Christian music ascends the charts -- Successful spiritual stars Michael W. Smith and Rev Run pave the way for the growing genre
On Sept. 9, Michael W. Smith’s I’ll Lead You Home landed at an astonishing No. 16 on Billboard’s pop charts, the highest album debut ever by a Christian music artist. A week later, Run, a rapper for Run-D.M.C., announced he had become an ordained minister and was forming his own gospel rap label, REV RUN Records.
Coincidence or divine intervention?
To Loren Hall of the Christian Music Trade Association, it’s simply the latest Good News from the booming gospel and contemporary Christian music scene. Because more than 80 percent of it is sold out of Christian bookstores, hard sales figures have been unavailable until recently. But its market share is now about 4 percent — the same as jazz’s — and estimated annual sales are at more than $750 million. ”We’ve been so frantically busy that we haven’t even had time to analyze growth rates,” sighs Hall.

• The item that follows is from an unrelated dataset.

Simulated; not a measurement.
{"material": "amorphous SiO₂/largely crystalline HfO₂ with an oxide layer of 50% Hg and 50% Yb", "family": "dipole layers between amorphous silica and largely crystalline hafnia", "design": {"dopant": "Yb", "codopant": "Hg", "share": 50}, "added_cations_1e14_per_cm2": {"Hg": 3.63, "Yb": 3.63}, "method": "Learned potentials made this structure. NEP89 quenched the two films, and PET-MAD relaxed them, and then, with every mass set to 25 u, melted the middle of the stack at 5000 K, held it at 3200 K for 4.5 ps, cooled it to 1400 K in 9 ps and then to 100 K, and relaxed it. r²SCAN in VASP at 420 eV (PAW, Γ point, dipole correction) then relaxed it for up to 12 steps, towards 0.12 eV/Å. Atoms tagged 0 stayed where the potentials put them, and those tagged 2 moved as one body. A threshold shift is the vacuum step of a blank, which is the same stack with a layer of HfO₂, less this stack's. The learned potential is poor for open 4f shells, so it melted Lu in place of Yb, and only the DFT relaxation tells the two apart. There Yb is trivalent, with its 4f electrons held in the core, so their levels are left out of the gap. Our DFT code has no PAW file of Eu, Gd or Yb with 4f in the core, so VASP calculated these cells. The undoped ones are our DFT code's.", "check_against_measurements": "This method missed its check: for six elements, differences between mean shifts were 0.32 V off, where 0.25 was allowed and predicting no change gives 0.44. That supports a large change's direction, and not its size. The other quantities are unchecked. No measured shift was compared for Hg. No measured shift was compared for Yb.", "limits": "There is no silicon channel, gate metal or fixed charge, and the layer was put at the interface by hand. The potentials have no explicit long-range electrostatics. PET-MAD's energies favour large dipoles more than r²SCAN's do, so it probably exaggerates differences between layers. The slab's free faces can set its gap. The melt's height is fixed by an assumed volume for each oxide, which the added thickness mostly repeats.", "note": "This is one small glass. Its step scatters from glass to glass by 0.6 to 1.2 V, depending on the layer, so only the mean of many is a prediction. A state's shares are of its weight inside VASP's PAW spheres, and another division would give other shares.", "zero_of_the_shifts": "The blank only adds HfO₂ to HfO₂, which should shift nothing, yet its vacuum step lies 0.26 ± 0.05 V from that of the stack with no layer, for an unknown cause. So the zero of these shifts is unsure by about that much, and those from the blank were mostly more negative than the measured ones.", "left_out_of_the_mean_because": "the gap was under 0.2 eV", "r2SCAN": {"vacuum_step_hafnia_less_silica_eV": -1.125, "slab_gap_eV": 0.039, "highest_filled_state_shares": {"O": 0.96, "Si": 0.0, "Hf": 0.03, "Hg": 0.0, "Yb": 0.01}, "lowest_empty_state_shares": {"O": 0.77, "Si": 0.0, "Hf": 0.03, "Hg": 0.19, "Yb": 0.01}, "threshold_shift_V": -0.781, "largest_force_left_eV_per_angstrom": 0.456, "dopants": {"Hg": {"effective_coordination_number": 1.91, "oxygen_bond_angstrom": 2.122, "share_of_its_oxygens_on_Si": 0.75, "share_of_its_oxygens_on_Hf": 0.5}, "Yb": {"effective_coordination_number": 5.61, "oxygen_bond_angstrom": 2.244, "share_of_its_oxygens_on_Si": 0.4, "share_of_its_oxygens_on_Hf": 0.8}}, "Si_O_Si_bridges": 40, "oxygens_on_one_Si": 17, "O_O_bonds": 0}, "structure_from_the_learned_potentials": {"cell_angstrom": [10.5, 10.5, 29.0], "elements": "O O O O O Si O Si O O O O Si O Si O Si O Si O O O O Si O Si Si Si O Si O O O Si O Si Si O Si Si O O Si O O Si O Si O O O O O O O Si Si O O O O Si O O O O O O Si O O Si O Hf O O O O Hf Hf O O Hf O O Hf O O Hf O Hf O O O O O Hf O Hf O O O O O O O Hf O O O Hf Hf Hf O O Hf O Hf Hf O O O Hf Hf Hf O O O O O O Hf Hf Hf O O Hf O O O O O O Hf Hg Yb Yb O O O O Hg O Hg O O O Yb Yb O O Hg", "tags": "000101110101011001100000000101101110000000101101110011000101111110111101122221211211221121212222121122221221211221121212221111222112111211111212111111111111111111", "positions_angstrom": [[1.98, 3.914, 7.882], [7.871, 2.614, 7.999], [5.545, 5.747, 6.503], [4.524, 7.754, 9.773], [4.013, 0.08, 5.923], [9.108, 0.368, 14.72], [4.685, 5.054, 10.627], [10.427, 4.88, 11.313], [9.98, 6.447, 5.122], [6.296, 0.552, 11.91], [4.756, 4.007, 8.271], [6.208, 2.674, 15.51], [0.583, 4.335, 8.611], [6.689, 9.104, 10.258], [3.667, 8.327, 11.01], [0.914, 9.46, 8.861], [7.845, 2.907, 6.384], [0.331, 3.959, 12.618], [1.993, 0.033, 9.451], [8.814, 4.104, 5.863], [8.344, 1.584, 5.549], [6.611, 7.559, 8.18], [1.002, 4.284, 5.468], [5.262, 9.753, 6.539], [1.362, 9.98, 6.347], [8.335, 0.04, 6.071], [10.143, 5.045, 5.962], [6.616, 2.045, 11.356], [5.351, 8.254, 5.916], [9.722, 2.5, 16.913], [8.605, 9.498, 15.416], [2.798, 0.661, 8.175], [10.204, 6.296, 12.139], [6.255, 9.473, 11.777], [7.944, 1.299, 14.1], [9.176, 7.733, 5.76], [5.084, 4.227, 6.702], [10.095, 8.07, 7.057], [2.203, 3.553, 6.293], [0.196, 9.522, 7.412], [6.27, 3.27, 6.134], [4.989, 9.603, 8.126], [7.164, 2.728, 14.185], [9.394, 0.018, 7.326], [8.031, 2.062, 10.559], [5.515, 4.025, 9.689], [2.123, 1.965, 5.988], [4.14, 5.746, 11.984], [6.471, 2.911, 12.727], [7.074, 4.328, 9.511], [6.756, 10.362, 6.41], [8.835, 9.25, 5.142], [3.076, 7.009, 11.668], [9.47, 4.891, 19.369], [10.26, 2.956, 8.784], [2.582, 0.539, 6.576], [6.294, 7.138, 6.633], [2.777, 9.58, 10.532], [7.734, 7.048, 5.952], [3.414, 5.573, 17.147], [9.113, 4.359, 10.585], [9.202, 6.349, 18.784], [5.578, 2.311, 20.198], [3.204, 4.758, 12.843], [1.344, 1.239, 10.301], [10.331, 5.324, 7.564], [5.396, 2.538, 10.403], [0.992, 5.005, 10.069], [8.492, 3.259, 9.438], [9.868, 1.303, 15.836], [3.7, 4.014, 5.885], [5.735, 8.532, 9.078], [4.081, 6.213, 19.439], [1.938, 7.336, 22.351], [5.435, 0.653, 23.878], [0.187, 0.966, 22.052], [5.434, 3.46, 23.816], [9.09, 7.394, 20.076], [8.938, 2.086, 22.346], [4.428, 1.656, 16.311], [1.826, 4.598, 19.38], [1.935, 0.653, 23.874], [2.149, 1.015, 18.578], [9.239, 6.613, 14.935], [5.439, 8.713, 23.824], [5.438, 7.337, 22.355], [1.014, 8.679, 15.745], [1.98, 7.548, 20.177], [3.688, 10.002, 23.45], [6.184, 0.664, 17.761], [0.189, 10.004, 23.448], [5.704, 8.23, 19.252], [3.687, 0.967, 22.058], [8.938, 5.901, 23.876], [5.433, 5.899, 23.878], [7.191, 8.745, 21.873], [6.861, 9.316, 17.992], [0.187, 6.219, 22.056], [9.769, 8.02, 16.226], [5.976, 8.185, 16.639], [1.936, 5.9, 23.872], [3.687, 6.22, 22.056], [1.934, 3.46, 23.811], [7.187, 6.221, 22.063], [1.833, 2.157, 20.258], [3.681, 3.49, 21.861], [0.185, 4.749, 23.44], [4.476, 10.236, 15.066], [0.187, 8.74, 21.87], [5.752, 5.726, 15.772], [10.19, 4.91, 14.442], [3.683, 4.75, 23.442], [5.436, 2.086, 22.349], [8.234, 2.571, 17.634], [7.919, 10.378, 19.634], [7.188, 10.003, 23.454], [2.726, 0.42, 16.719], [1.936, 2.085, 22.342], [5.242, 6.391, 17.725], [1.94, 8.711, 23.82], [8.936, 3.462, 23.815], [0.182, 3.491, 21.858], [0.195, 3.405, 19.792], [2.099, 6.304, 18.5], [2.942, 8.988, 15.983], [0.08, 6.813, 17.915], [7.185, 3.494, 21.863], [7.187, 0.971, 22.064], [8.939, 8.712, 23.828], [7.986, 6.337, 17.707], [0.7, 10.128, 18.955], [7.185, 4.751, 23.447], [7.239, 1.754, 19.278], [3.727, 8.559, 19.731], [9.013, 2.222, 20.239], [8.942, 0.654, 23.875], [9.666, 9.37, 19.758], [3.524, 10.418, 19.449], [3.678, 7.494, 14.909], [8.113, 4.012, 14.423], [9.806, 3.974, 16.263], [3.696, 8.744, 21.868], [10.08, 10.362, 13.523], [8.938, 7.339, 22.356], [8.642, 7.473, 12.364], [7.385, 4.454, 16.557], [4.135, 3.85, 19.519], [5.885, 4.557, 18.245], [4.71, 9.028, 12.087], [3.667, 2.426, 18.021], [3.185, 8.133, 17.775], [2.552, 2.793, 12.439], [8.884, 8.876, 17.921], [0.338, 0.689, 11.922], [0.393, 2.319, 18.024], [7.104, 8.663, 12.897], [3.547, 2.934, 15.21], [3.477, 5.094, 15.029], [5.714, 7.557, 14.539], [5.326, 6.242, 12.933], [1.398, 5.343, 15.082], [3.613, 0.654, 13.334]]}, "structure_after_r2SCAN": {"cell_angstrom": [10.5, 10.5, 29.0], "elements": "O O O O O Si O Si O O O O Si O Si O Si O Si O O O O Si O Si Si Si O Si O O O Si O Si Si O Si Si O O Si O O Si O Si O O O O O O O Si Si O O O O Si O O O O O O Si O O Si O Hf O O O O Hf Hf O O Hf O O Hf O O Hf O Hf O O O O O Hf O Hf O O O O O O O Hf O O O Hf Hf Hf O O Hf O Hf Hf O O O Hf Hf Hf O O O O O O Hf Hf Hf O O Hf O O O O O O Hf Hg Yb Yb O O O O Hg O Hg O O O Yb Yb O O Hg", "tags": "000101110101011001100000000101101110000000101101110011000101111110111101122221211211221121212222121122221221211221121212221111222112111211111212111111111111111111", "positions_angstrom": [[1.98, 3.914, 7.882], [7.871, 2.614, 7.999], [5.545, 5.747, 6.503], [4.542, 7.776, 9.796], [4.013, 0.08, 5.923], [9.27, 0.412, 14.785], [4.912, 5.179, 10.596], [10.441, 4.787, 11.337], [9.98, 6.447, 5.122], [6.293, 0.596, 11.897], [4.756, 4.007, 8.271], [6.42, 2.717, 15.489], [0.583, 4.335, 8.611], [6.723, 9.117, 10.249], [3.71, 8.322, 11.06], [0.914, 9.46, 8.861], [7.845, 2.907, 6.384], [0.499, 3.846, 12.57], [2.026, 0.001, 9.457], [8.814, 4.104, 5.863], [8.344, 1.584, 5.549], [6.611, 7.559, 8.18], [1.002, 4.284, 5.468], [5.262, 9.753, 6.539], [1.362, 9.98, 6.347], [8.335, 0.04, 6.071], [10.143, 5.045, 5.962], [6.687, 2.067, 11.347], [5.351, 8.254, 5.916], [9.924, 2.623, 16.906], [8.735, 9.553, 15.481], [2.798, 0.661, 8.175], [10.134, 6.076, 12.329], [6.304, 9.512, 11.762], [8.154, 1.336, 14.057], [9.176, 7.733, 5.76], [5.084, 4.227, 6.702], [10.095, 8.07, 7.057], [2.203, 3.553, 6.293], [0.196, 9.522, 7.412], [6.27, 3.27, 6.134], [4.989, 9.603, 8.126], [7.372, 2.77, 14.162], [9.394, 0.018, 7.326], [8.066, 1.988, 10.499], [5.59, 4.064, 9.656], [2.123, 1.965, 5.988], [4.425, 5.801, 12.012], [6.647, 2.939, 12.713], [7.168, 4.326, 9.412], [6.756, 10.362, 6.41], [8.835, 9.25, 5.142], [3.222, 6.965, 11.759], [9.699, 4.996, 19.375], [10.26, 2.956, 8.784], [2.582, 0.539, 6.576], [6.294, 7.138, 6.633], [2.759, 9.525, 10.559], [7.734, 7.048, 5.952], [3.613, 5.662, 17.17], [9.118, 4.232, 10.665], [9.439, 6.456, 18.795], [5.819, 2.489, 20.157], [3.733, 4.658, 12.921], [1.451, 1.258, 10.314], [10.331, 5.324, 7.564], [5.469, 2.613, 10.418], [0.946, 5.03, 10.067], [8.551, 3.206, 9.431], [10.013, 1.365, 15.89], [3.7, 4.014, 5.885], [5.746, 8.542, 9.081], [4.319, 6.351, 19.422], [2.184, 7.474, 22.297], [5.681, 0.791, 23.825], [0.433, 1.104, 21.999], [5.68, 3.598, 23.763], [9.332, 7.522, 20.065], [9.184, 2.224, 22.292], [4.766, 1.625, 16.408], [2.064, 4.732, 19.376], [2.181, 0.791, 23.82], [2.36, 1.116, 18.567], [9.439, 6.678, 14.958], [5.685, 8.851, 23.771], [5.684, 7.475, 22.302], [1.188, 8.731, 15.832], [2.224, 7.687, 20.144], [3.934, 10.14, 23.396], [6.377, 0.794, 17.732], [0.435, 10.142, 23.395], [5.939, 8.367, 19.247], [3.933, 1.106, 22.005], [9.184, 6.039, 23.822], [5.678, 6.038, 23.825], [7.437, 8.883, 21.82], [7.088, 9.441, 17.994], [0.433, 6.358, 22.003], [9.932, 8.076, 16.277], [6.186, 8.303, 16.663], [2.182, 6.038, 23.818], [3.933, 6.358, 22.002], [2.18, 3.598, 23.758], [7.432, 6.359, 22.01], [2.092, 2.29, 20.201], [3.926, 3.628, 21.808], [0.43, 4.887, 23.387], [4.777, 10.264, 15.078], [0.433, 8.878, 21.817], [5.955, 5.865, 15.752], [10.354, 4.985, 14.389], [3.929, 4.888, 23.389], [5.682, 2.224, 22.296], [8.439, 2.722, 17.632], [8.127, 10.531, 19.579], [7.434, 10.141, 23.401], [3.017, 0.481, 16.732], [2.182, 2.223, 22.289], [5.445, 6.53, 17.714], [2.186, 8.849, 23.766], [9.182, 3.6, 23.761], [0.428, 3.629, 21.804], [0.447, 3.527, 19.767], [2.313, 6.44, 18.517], [3.113, 9.061, 15.992], [0.318, 6.908, 17.924], [7.431, 3.632, 21.81], [7.433, 1.109, 22.011], [9.185, 8.85, 23.774], [8.249, 6.454, 17.679], [0.897, 10.281, 18.964], [7.431, 4.889, 23.394], [7.493, 1.904, 19.271], [3.97, 8.685, 19.716], [9.258, 2.344, 20.199], [9.188, 0.792, 23.822], [9.87, 9.514, 19.766], [3.742, 10.535, 19.412], [3.848, 7.56, 14.937], [8.328, 4.053, 14.371], [10.014, 4.075, 16.213], [3.942, 8.882, 21.815], [10.313, 10.386, 13.658], [9.184, 7.477, 22.302], [8.688, 7.465, 12.503], [7.579, 4.601, 16.525], [4.35, 4.01, 19.498], [6.119, 4.695, 18.196], [4.761, 9.083, 12.087], [3.944, 2.519, 18.007], [3.426, 8.221, 17.756], [2.52, 2.884, 12.499], [9.104, 8.981, 17.95], [0.553, 0.656, 12.01], [0.626, 2.455, 17.989], [7.229, 8.817, 12.904], [3.758, 2.926, 15.307], [3.711, 5.154, 15.085], [5.874, 7.749, 14.582], [5.617, 6.45, 12.867], [1.639, 5.302, 14.88], [4.023, 0.975, 13.466]]}, "run_times": ["melt and quench of 2 cells with the learned potential PET-MAD, 64 runs (162 atoms): 2,066 to 5,110 s each on 4 vCPUs (AMD EPYC, Intel Xeon).", "r²SCAN relaxation in VASP, 114 runs (162 atoms): 1,235 to 19,064 s each on 16 vCPUs (AMD EPYC, Intel Xeon).", "HSE06 single point in VASP, 3 runs (162 atoms): 1,603 to 1,974 s each on 16 vCPUs (AMD EPYC)."]}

Wade Jessen, manager of Billboard‘s Christian chart, agrees: ”Christian music of all kinds is growing fast. We’ve just barely gotten ahold of measuring how fast.” SoundScan, the company that tabulates album sales for Billboard, has been scrambling for the past year and a half to gather previously sketchy Christian-bookstore sales figures. They finally succeeded this summer, fueling the glorious Billboard Top 200 debuts of Smith and five other Christian music acts.

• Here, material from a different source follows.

16% of their mean size (0.32 eV without RPBE)", "signs": "agree"}, "mean_of_all_copies_eV": {"rev-vdW-DF2": -0.08, "r²SCAN+rVV10": 0.02, "optB88-vdW": 0.06, "RPBE": 0.17}, "in_rev-vdW-DF2": {"copies_by_their_bonds": {"Si to 1 Si and 1 Zr": 5, "no bond to the slab": 3, "Si to 1 Si and 2 Zr": 3, "Si to 2 Si and 1 Zr": 2, "Si to 1 Si": 2, "Si to 2 Si and 2 Zr": 1}, "bonds_to_the_slab_Å": {"Si–Si": "2.31 to 2.60", "Si–Zr": "2.84 to 3.11"}, "to_the_nearest_other_copy_Å": "2.26 to 2.43", "contacts_of_bonding_length_between_copies": {"Si–Si": 31}, "mean_bader_charge_e": -0.05, "work_function_eV": 4.47, "largest_move_of_a_slab_atom_Å": 0.31, "the_last_copy_is_bonded": "Si to 2 Si and 2 Zr", "the_last_copy's_wavenumbers_cm-1": "230 287 326", "structure_Å": "Si 6.85 2.07 2.89; Si -0.34 5.37 3.08; Si 1.09 7.47 3.09; Si -2.64 8.45 1.34; Si 3.24 2.05 1.49; Si 5.50 5.42 1.49; Si 7.51 4.45 2.19; Si -0.76 7.20 1.53; Si 4.89 0.55 2.20; Si 3.02 4.65 1.43; Si 4.88 7.84 1.58; Si 0.77 1.72 1.58; Si 8.45 1.00 1.42; Si 0.72 4.11 1.30; Si 2.65 6.98 1.30; Si 5.39 3.05 1.08"}}], "denser_layers": "With 17 copies PET-MAD's relaxations left no such layer: a copy rose out of contact with the slab (32 starts). DFT didn't try that count. So the last row is where the search ended, and a real layer may saturate before or after it.", "unevenness": "In rev-vdW-DF2 these counts lie above patches of a thinner and a denser layer: 4 (0.22 eV a cell), 7 (0.18 eV a cell), 8 (0.27 eV a cell), 12 (0.27 eV a cell). Either the copies gather into islands, or the cell or the search missed a lower arrangement.", "whether_the_methods_agree_on_further_copies": {"margin_eV": 0.05, "on_each_member's_sign": {"agree": 5, "disagree": 2, "too_close_to_tell": 3}, "on_each_pair's_order": {"agree": 38, "disagree": 1, "too_close_to_tell": 6}}, "run_times": ["a search for a fragment's layers with the learned potential PET-MAD (74 atoms): 1,661 s on 16 vCPUs (AMD EPYC).", "anneals by molecular dynamics, and relaxations with a learned potential, and not DFT, 10 runs (55 to 70 atoms): 21 to 123 s each on one shared H100.", "relaxations with a learned potential, and not DFT, 10 runs (55 to 70 atoms): 1 to 2 s each on one shared H100.", "rev-vdW-DF2 relaxation of a slab in our DFT code, 31 runs (54 to 70 atoms): 18 to 174 s each on 16 vCPUs (AMD EPYC, Intel Xeon).", "rev-vdW-DF2 single point on a slab in our DFT code, with a search for lower electronic states, 12 runs (54 to 70 atoms): 11 to 719 s each on 16 vCPUs (AMD EPYC, Intel Xeon).", "r²SCAN+rVV10 single point on a slab in our DFT code, with a search for lower electronic states, 11 runs (54 to 70 atoms): 63 to 314 s each on 16 vCPUs (AMD EPYC, Intel Xeon).", "optB88-vdW single point on a slab in our DFT code, with a search for lower electronic states, 11 runs (54 to 70 atoms): 23 to 75 s each on 16 vCPUs (AMD EPYC, Intel Xeon).", "RPBE single point on a slab in our DFT code, with a search for lower electronic states, 11 runs (54 to 70 atoms): 16 to 62 s each on 16 vCPUs (AMD EPYC, Intel Xeon).", "rev-vdW-DF2 force constants of an adsorbate by finite differences in our DFT code, 10 runs (55 to 70 atoms): 46 to 104 s each on 16 vCPUs (AMD EPYC, Intel Xeon)."]}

According to John Styll, publisher of Contemporary Christian Music, other examples of the genre’s ascension include the sold-out gospel brunches at House of Blues restaurants in Los Angeles and Boston, and the rapidly increasing membership in Columbia House’s two-year-old Christian music CD club, which just surpassed that of its 40-year-old classical club. ”I think,” says Styll, ”that people are feeling that some aspects of our culture have gone too far.”

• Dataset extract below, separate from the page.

halide, a carbonyl or RuO4 too far uphill, by about half of its enthalpy's mean size, so a lack of growth, or etching, may be false even where they agree. This model missed our pass mark against published processes (70% of each outcome right, and temperatures within 50 K, better than guessing their median and 75% in order). So did an earlier version, whose cases guided its changes. It ran at its own doses, on flat faces, and is fitted to no case, but wasn't built blind to any. Growth counted, self-limited or not, at any temperature that the paper tried, unless one foreign solid stayed favoured. The figures are rev-vdW-DF2's. Its new cases are too few for a pass. Of 6 processes that grew the metal, it grew it in 3, but all of those are just old cases with one more dose. In 6 that grew an oxide or a nitride, it grew no metal, but nothing else either. For 7 precursors, its temperatures of decomposition were a mean 226 K from the published ones (43% of the absolute temperature; +162 K with its sign), or 123 K (24%; +37 K) if their carbon can become graphite, against 85 K for guessing their median. Many of the published ones are only upper bounds, and one is disputed. On the old cases, which are no test of the changes, it grew the metal in 19 of the 24 that did (RPBE in 4, and rev-vdW-DF2 in 1 if every adsorbate crowds every other), and wrongly in 3 of the 11 that didn't. It was off by 78 K (16%; +58 K) in 18 lowest reported temperatures of growth, against 47 K for guessing, and by 267 K (50%; +255 K) in 8 of decomposition, or 126 K (24%; +37 K) with graphite, against 86 K. Temperatures outside 50 to 650 °C count as those ends, and without graphite 9 of the 15 precursors didn't decompose below 650 °C. Most of the processes that grew the metal burn the ligands of Ru, Rh or Ir, and none confirms the model's growth from a chloride, or of a silicide or an aluminide."], "members": [{"member": "CoSi(100)", "note": "Perhaps lower in rev-vdW-DF2, r²SCAN+rVV10, optB88-vdW and RPBE. Any metal from the precursor by itself grows at this compound face's rates, though it would soon cover the face, so such growth may be false. The precursor's carbon has no sink in the model's main runs, so any that stays shuts the face, and limits the growth by assumption. A lack of deposition by the precursor alone, or a window's upper end, is therefore no sign that it's stable. In the other limit, if its carbon can also become graphite with no barrier, which may be too easy, the precursor alone first goes on depositing at 425 °C in rev-vdW-DF2. Only bare C atoms and chains become graphite, so any other fragments can jam the face, and delay that by over 100 K.", "rev-vdW-DF2": 323.0, "r²SCAN+rVV10": 323.0, "optB88-vdW": 323.0, "RPBE": 323.0}, {"member": "CoSi₂(111)", "note": "None up to 923 K in RPBE. Perhaps lower in rev-vdW-DF2, r²SCAN+rVV10 and optB88-vdW. Any metal from the precursor by itself grows at this compound face's rates, though it would soon cover the face, so such growth may be false. The precursor's carbon has no sink in the model's main runs, so any that stays shuts the face, and limits the growth by assumption. A lack of deposition by the precursor alone, or a window's upper end, is therefore no sign that it's stable. In the other limit, if its carbon can also become graphite with no barrier, which may be too easy, the precursor alone first goes on depositing at 375 °C in rev-vdW-DF2. Only bare C atoms and chains become graphite, so any other fragments can jam the face, and delay that by over 100 K.", "rev-vdW-DF2": 323.0, "r²SCAN+rVV10": 323.0, "optB88-vdW": 323.0}], "agreement": {"margin": 25.0, "all methods but RPBE": {"on_each_member's_sign": {"agree": 2, "disagree": 0}, "on_each_pair's_order": {"agree": 0, "disagree": 0, "too_close_to_tell": 1}}, "all methods": {"on_each_member's_sign": {"agree": 2, "disagree": 0}, "on_each_pair's_order": {"agree": 0, "disagree": 0, "too_close_to_tell": 1}}, "r²SCAN+rVV10 against rev-vdW-DF2": {"on_each_member's_sign": {"agree": 2, "disagree": 0}, "on_each_pair's_order": {"agree": 0, "disagree": 0, "too_close_to_tell": 1}, "mean_difference": 0.0, "mean_absolute_difference_as_percent_of_the_mean_size": 0.0, "mean_absolute_difference_in_changes_between_members_as_percent_of_their_mean_size": null}, "optB88-vdW against rev-vdW-DF2": {"on_each_member's_sign": {"agree": 2, "disagree": 0}, "on_each_pair's_order": {"agree": 0, "disagree": 0, "too_close_to_tell": 1}, "mean_difference": 0.0, "mean_absolute_difference_as_percent_of_the_mean_size": 0.0, "mean_absolute_difference_in_changes_between_members_as_percent_of_their_mean_size": null}}}, {"quantity": "the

But gospel rap from a man whose most recent tour with Run-D.M.C. found him sharing the bill with Snoop Doggy Dogg and Naughty by Nature? Reverend Run (real name: Joseph Simmons) says he’s just following directions: ”I’m doing it for God. He is instructing me on how to do it.” The profit motive can’t be discounted either, since gospel rap is more successful than one might think: Free at Last, the album from Christian rappers DC TALK, was just certified platinum. ”I would like to see gospel go mainstream,” says Run, whose compilation album REV RUN Presents will be released this month. ”We need to bring the church to the street, to the people who need it.”